How do you know if your doing something right, if you ask someone else who uses the tool you will get a totally different way of using it, is it the right way though. I have attempted to read books, I have joined groups, and I have even begun to take classes all in the hope of learning the RIGHT Way. But what happens if your a lefty, do lefties look for the LEFT Way? I often wonder just what it will take to find that zone and just zoom like I see so many others doing.

Zooming while cutting though is definitely not the RIGHT or LEFT Way to do anything. Fabric is a creature with a mind of its own.
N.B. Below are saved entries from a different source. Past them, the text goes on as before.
Calculated properties

## hexagonal TiMo3S8 [P-6m2, #187]
GFN1-xTB (tight binding) results
remark: doubtful: it relaxed to a cell whose proportions differ from the given one's by over 8%
calculated smallest direct gap: 0.573 eV

## B1 PbTe
GW (G0W0 from PBE) results
calculated smallest direct gap: 1.084 eV
measured: smallest direct gap 0.32 eV (rocksalt, 300 K, direct)

## tetragonal SrCaMoWO8 [I-4, #82], +3% biaxial strain parallel to (001)
r2SCAN results
calculated smallest direct gap: 4.126 eV

## triclinic ordered Hf0.75Zr0.25O2 [P1, #1]
B3LYP results
calculated smallest direct gap: 5.835 eV

## tetragonal TlAg2AsO4 [I-42m, #121]
WC results
calculated smallest direct gap: 1.594 eV

## rhombohedral ordered In0.5Al0.5N [R3m, #160], under 1 GPa
r2SCAN+rVV10 results
calculated smallest direct gap: 1.220 eV
measured: In0.5Al0.5N (alloy, wurtzite, P63mc): optical gap 2.56 eV (film, sputtered on sapphire, degenerate n-type 10^20-10^21 cm-3, Burstein-Moss shifted)

## trigonal Au2NaClBr2 [P3m1, #156], under 2 GPa
HSE03 results
calculated smallest direct gap: 0.852 eV

## antifluorite K2S
GW (G0W0 from PBE) results
calculated smallest direct gap: 4.497 eV

## trigonal In2Ga2SSe3 [P3m1, #156], (0001) biaxial strain, ε∥ = +2%, ε⊥ = 0
PBE+D4 results
calculated smallest direct gap: 0.276 eV

## LaLuY2O6 [Pm], -3% uniaxial strain along [010]
LAK results
calculated smallest direct gap: 4.445 eV

## normal spinel MgIn2O4
HSE06@PBE results
calculated smallest direct gap: 3.455 eV

## tetragonal W2MoO9 [P4/mmm, #123]
r2SCAN results
calculated smallest direct gap: 0.918 eV

## rhombohedral La4Ti3O12 [R-3, #148]
PBEsol results
calculated smallest direct gap: 2.953 eV
measured: band gap 3.95 eV (powder, diffuse reflectance onset)

## CuAu-ordered GaAlAs2 [P-4m2], +3% uniaxial strain along [100]
GW (G0W0 from PBE) results
calculated smallest direct gap: 1.735 eV

## orthorhombic ordered AlAs0.5Sb0.5 [Pmn21, #31]
PBE0 results
calculated smallest direct gap: 2.291 eV

## cubic ZrPtSi [F-43m, #216]
PW91 results
calculated smallest direct gap: 1.867 eV

## NaLiFe2F6 [Amm2], no spin
PBEsol0 results
calculated smallest direct gap: 5.447 eV

## ZrTiO4 [I-4m2], +2% biaxial strain in the (001) plane
GW (G0W0 from PBE) results
calculated smallest direct gap: 3.897 eV
measured: unstrained ZrTiO4 (alloy, Pbcn): band gap 3.65 eV (diffuse reflectance at room temperature)

## Se [P3121], +4.5% biaxial strain in the (0001) plane
SCAN results
calculated smallest direct gap: 1.224 eV
measured: unstrained Se (P3221): smallest direct gap 1.95 eV (at an unstated temperature)

## monoclinic ordered Sn0.5Si0.5O2 [C2, #5]
HSE06@PBE results
calculated smallest direct gap: 5.068 eV

## orthorhombic PbCd2S3 [Imm2, #44]
PBE results
calculated smallest direct gap: 2.087 eV

## RbO3Cl [R3m], +1.6% uniaxial strain along [1-100], other dimensions held
PBE0 results
calculated smallest direct gap: 7.784 eV

## orthorhombic ordered Ge0.5Sn0.5O2 [Cmmm, #65]
LDA results
calculated smallest direct gap: 0.884 eV

## BaSrZrGeO6 [F-43m], on the lattice of BaSrZrSnO6
PBE0@PBE results
calculated smallest direct gap: 5.663 eV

Simulation summary

We ran RPBE on a near-interfacial regular Zn-O bond in model 2 of the amorphous SiO2/InGaZnO4 stack, both layers being amorphous (0.1 Å into the amorphous SiO2 from interface 1, total charge 0, reaction: Zn-O + H2O → Zn-OH + H-O) (remark: one path at one site in one model; no saddle lies above both ends; not checked against measurements) and found that its energy of the transition state relative to the neutral site alone and H2O in the gas is 1.30 eV.

We ran rev-vdW-DF2 on an ordered monolayer of the thiol C6H6S (R-SH → RS* + H*, R = phenyl, H* on a surface anion) on bare monoclinic WO3(001) (remark: not checked against measurements; a small difference, which magnifies errors; at one density or more, protons moved, so the layer isn't quite the equation's product) and found that its reaction energy per added molecule (on going from 1.84 to 3.69 per nm², negative if favourable) is -1.2 eV.

When interstitial Si in α-quartz SiO2 in P3221 (charge +3, spin 1/2, about C1 symmetry, nucleus: O with 3 Si at 1.72 to 1.78 Å, 1.78 Å from the atom with the most spin) is calculated with PBEsol on HSE06 geometries (remark: this charge is never the stable one), the isotropic ¹⁷O hyperfine coupling a is -59.8 MHz, the axial ¹⁷O hyperfine coupling b (A∥ = a + 2b) is -7.89 MHz, the quadrupole coupling eQVzz/h of ¹⁷O is 5.71 MHz and the net spin on the atom (in its Voronoi cell) is 0.055 electrons.

We ran a collision-limit estimate on ωB97M-V//PBE0-D3(BJ) on the gas-phase reaction Y(NHMe)3 → Y(NHMe)2 + NHMe (remark: not checked against measurements) and found that its log10 of an upper bound on the high-pressure rate constant in s⁻¹ (200 °C) is -22.4, its log10 of an upper bound on the high-pressure rate constant in s⁻¹ (300 °C) is -15.2 and its log10 of an upper bound on the high-pressure rate constant in s⁻¹ (400 °C) is -10.1.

Sometimes when I think of fabric I think of that book in Harry Potter used for the class Care of Magical Creatures.
Yep fabric is just like this book and the key according to Hagrid to opening this particular book was to stroke the spine. Fabric requires a great deal of stroking itself. You would think that when they cut the fabric off the bolt that it would be cut straight but, it isn't, certain fabrics can be torn and that will give you a much straighter edge and yet you still must stroke the fabric until it lays smoothly on your cutting surface. Then once you have stroked your fabric into complacency you must then place the ruler at the proper position to get the right size needed. Do you use the lines on the cutting mat or do you use the lines on the ruler to size up what you wish to cut. Furthermore did you know not every ruler is marked the same. You can not lay one ruler on top of another ruler and have them line up. The closest you can get is to lay one ruler on top of the other from the same manufacturer, yep folks the clue here is to use the same ruler for all your cutting on each project you do. So if you pick up a fisker ruler once and then you pick up an omnigrid your blocks will be off. However, back to the question of which line to use, I use the lines on the mat to line my fabric up straight and to give me a straight edge to measure from. I then use two rulers I measure the distance of what I want to cut lay my ruler or straight edge down and hold it and then use a second ruler to double check my measurement. Like the pictures below.
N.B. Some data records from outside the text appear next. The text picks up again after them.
{"formula": "CsAu2F7", "sg": "C2/c", "case": "(001) surface, 6.3 Å film", "xc": "r2SCAN+D3(BJ)-ATM", "ionisation energy [eV]": 8.2}
{"formula": "ScSeCl", "sg": "Pmmn, no. 59", "case": "2D form, 2L", "xc": "PET-MAD-S 1.6+D3(BJ) (machine-learned potential)", "cleaving energy [J/m2]": 0.3}
{"formula": "YbCdSn", "sg": "P-62m, no. 189", "xc": "HSE06 hybrid DFT", "calculated band-gap energy [eV]": 0.0, "measured": "band gap = 0 eV (a metal, no gap)"}
{"formula": "chalcopyrite CuGaTe2", "case": "Al dopant on a Cu site (Al_Cu), 1-in-8 replacement", "xc": "r2SCAN+SOC", "remark": "doubtful: it includes the strain energy of another functional's geometry", "substitution energy E_sub [eV]": 1.5}
{"formula": "CdHg2Zn2Se5", "sg": "Imm2, no. 44", "case": "(010) facet, 4.2-Å-thick slab", "xc": "r2SCAN meta-GGA", "conduction band minimum below the vacuum level [eV]": 3.9}
{"formula": "Pt4Se7Te", "sg": "P3m1, no. 156", "case": "As dopant on a Se site (As_Se) (site 1 of 7), 1-in-21 replacement", "xc": "rev-vdW-DF2", "N(E) within ~0.4 eV of EF [states/eV per atom]": 0.310}
{"formula": "Ca2PbBr6", "sg": "C2/m, no. 12", "case": "2D form, 1 layer thick", "xc": "r2SCAN+rVV10+SOC", "conduction band minimum below the vacuum level [eV]": 3.9}
{"formula": "YSc2S3", "sg": "P-3m1, no. 164", "case": "(11-20) facet, 5.6-Å-thick slab", "xc": "HSE12s", "calculated band-gap energy [eV]": 0.0}
{"formula": "PtPb2", "sg": "I4/mcm", "case": "(100) surface, 10.5 Å film", "xc": "rev-vdW-DF2", "WF [eV]": 4.0}
{"formula": "MgHg3ZnTe5", "sg": "Cm", "case": "neutral Hg vacancy (site 1 of 3), 30-atom cell", "xc": "r2SCAN meta-GGA", "average outward displacement of the defect's nearest neighbors [angstrom]": -0.276, "maximum host-atom displacement Δr_max [angstrom]": 0.339}
{"formula": "HgGa4Sb4Te", "sg": "R3m", "case": "(11-20) surface, 8.7 Å film", "xc": "DFT-LDA", "ionisation energy [eV]": 4.8}
{"formula": "CrCo2GaC", "sg": "P4/mmm, no. 123", "case": "neutral vacant Ga site (Va_Ga), 30-site supercell, all Δμ = 0 relative to the elemental phases", "xc": "DFT (PBEsol)", "formation energy [eV]": 2.5}
{"formula": "In2GaTe2Se", "sg": "I4mm, no. 107", "case": "(100) facet, 6.3-Å-thick slab", "xc": "HISS", "N(E) within ~0.2 eV of EF [states/eV per atom]": 0.199}
{"formula": "RbGaH2", "sg": "Pnma, no. 62", "xc": "r2SCAN meta-GGA", "lattice constant a [angstrom]": 7.476, "b-axis length [angstrom]": 4.485, "unit-cell parameter c [angstrom]": 9.470, "measured": "a = 7.454, b = 4.484, c = 9.547 Å (298 K, diffraction, on the paper's own axes)"}
{"formula": "Sc4HfNi5", "sg": "P4/mmm, no. 123", "xc": "MACE-MPA-0 (machine-learned potential)", "elastic stiffness coefficient c44 [GPa]": 41.21, "Poisson's ratio νH in the Hill approximation": 0.317, "longitudinal sound velocity vl (polycrystalline) [km/s]": 5.038, "aggregate shear-wave velocity VS [km/s]": 2.610, "Debye temperature from elastic constants [K]": 344.3}
{"formula": "Ba4GeTeI2", "sg": "P2/m", "xc": "r2SCAN meta-GGA", "bulk modulus B0 [GPa]": 22}
{"formula": "LaAg6Al6", "sg": "C2/m, no. 12", "case": "neutral Al antisite on the Ag site (Al_Ag) (site 1 of 3), 26-site supercell, all Δμ = 0 relative to the elemental phases", "xc": "r2SCAN-L", "remark": "doubtful: it includes the strain energy of another functional's geometry", "formation energy [eV]": 0.1}
{"formula": "HgZn4S2Te3", "sg": "R3m", "xc": "PET-MAD-S 1.6 (machine-learned potential)", "elastic stiffness coefficient c44 [GPa]": 21.26, "Poisson's ratio νH in the Hill approximation": 0.306, "longitudinal sound velocity vl (polycrystalline) [km/s]": 3.793, "aggregate shear-wave velocity VS [km/s]": 2.007, "Debye temperature from elastic constants [K]": 225.3}
{"formula": "MgNi", "sg": "P6_3/mmc, no. 194", "case": "neutral C interstitial (C_i), 36-atom simulation cell", "xc": "DFT-LDA", "N(E) within ~0.4 eV of EF [states/eV per atom]": 0.626}
{"formula": "Sc5Sb4S", "sg": "I4/mmm, no. 139", "xc": "HSE03", "N(E) within ~0.2 eV of EF [states/eV per atom]": 0.227}
{"formula": "CsRbTlSb", "sg": "Imm2, no. 44", "case": "(010) facet, 12.4-Å-thick slab", "xc": "HSEsol", "ionisation energy [eV]": 2.0}
{"formula": "La2Ir4CuGa3", "sg": "P-4m2", "case": "neutral Cu interstitial, 30-atom cell", "xc": "r2SCAN meta-GGA", "remark": "doubtful: the average over energy may be far from the value at the Fermi level itself, and can even change the other way", "N(E) within ~0.4 eV of EF [states/eV per atom]": 0.398}
{"formula": "TaRu3Ge2", "sg": "P4/mmm, no. 123", "case": "(101) facet, 11.4-Å-thick slab", "xc": "DFT (PBEsol)", "E_surf [J/m2]": 2.2}
{"formula": "Fe13Si3", "sg": "Pm-3m, no. 221", "case": "Mn dopant on a Fe site (Mn_Fe) (site 3 of 4), 1-in-26 replacement", "xc": "DFT (PBEsol)", "lattice constant a [angstrom]": 5.536, "⟨d⟩ from the doped site to its 8 NNs [angstrom]": 2.391, "relative change in volume per atom [%]": -0.273}
{"formula": "KTlAu2Te2", "sg": "P-3m1, no. 164", "xc": "DFT (PBEsol)", "formation energy per atom [eV per atom]": -0.4}
{"formula": "CsAuSe3", "sg": "C2/c, no. 15", "case": "(010) facet, 13.1-Å-thick slab", "xc": "r2SCAN+rVV10", "conduction band minimum below the vacuum level [eV]": 3.8}
{"formula": "SrH2PbO2Br2", "sg": "Cm, no. 8", "case": "N dopant on an O site (N_O) (2-fold site), 1-in-16 replacement", "xc": "DFT (PBEsol)", "remark": "doubtful: the result may have an error that comes from the set-up or the analysis", "largest single-site spin moment (m_max) [μ_B]": 0.207}
{"formula": "Ta4Rh", "sg": "I4/m", "case": "(110) surface, 5.0 Å film", "xc": "MS1", "WF [eV]": 4.0}
{"formula": "NbTe2", "sg": "P6_3/mmc, no. 194", "case": "2D form, 2L", "xc": "r2SCAN meta-GGA", "N(E) within ~0.2 eV of EF [states/eV per atom]": 0.798}
{"formula": "NbPd", "case": "(101) thin film, thickness ≈ 9 Å, indexed as {111} in the underlying cubic cell, Mn substituted for the outermost Nb", "xc": "SCAN+rVV10", "magnetic moment [μ_B/atom]": 1.1}
{"formula": "CaMgAg5", "sg": "I-4m2, no. 119", "xc": "r2SCAN+D3(BJ)-ATM+SOC", "formation energy per atom [eV per atom]": -0.2}
{"formula": "ZnAlSbTe", "sg": "R3m", "case": "(11-20) surface, 4.3 Å film", "xc": "HSE06 hybrid DFT", "E_surf [J/m2]": 0.4}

Having various cutting tools for cutting long strips and blocks I find a rotary cutter the best to use depending on the type of fabric and the size of the strips and blocks sometimes a large, med, or small rotary cutter is required. The more simpler strip but with lots of to cut the larger rotary is best. For standard cuts a medium rotary will work. however, the more complex a cut is it may be best to use a small rotary cutter. I find something really complex, something that accuracy is a must that a cutting machine one that uses dies or like what I have the Brothers Scan and Cut is probably best. If you are going to do a lot of standard cut an Accuquilt or Cricut may be a better choice for you. As far as which Rotary Cutter is best well you know that all comes down to What is the RIGHT and LEFT Way. 

What there is, is a preference everyone has a preference of how they like to do something and no one preference works for every single person. Play around with what feels the wrong way until you find the RIGHT or LEFT Way that works for you. I guarantee you that if you do enough playing around and enough questioning you will find that just like Forest Gump said: "Life is like a box of Chocolates", you just have to find the right chocolate for you.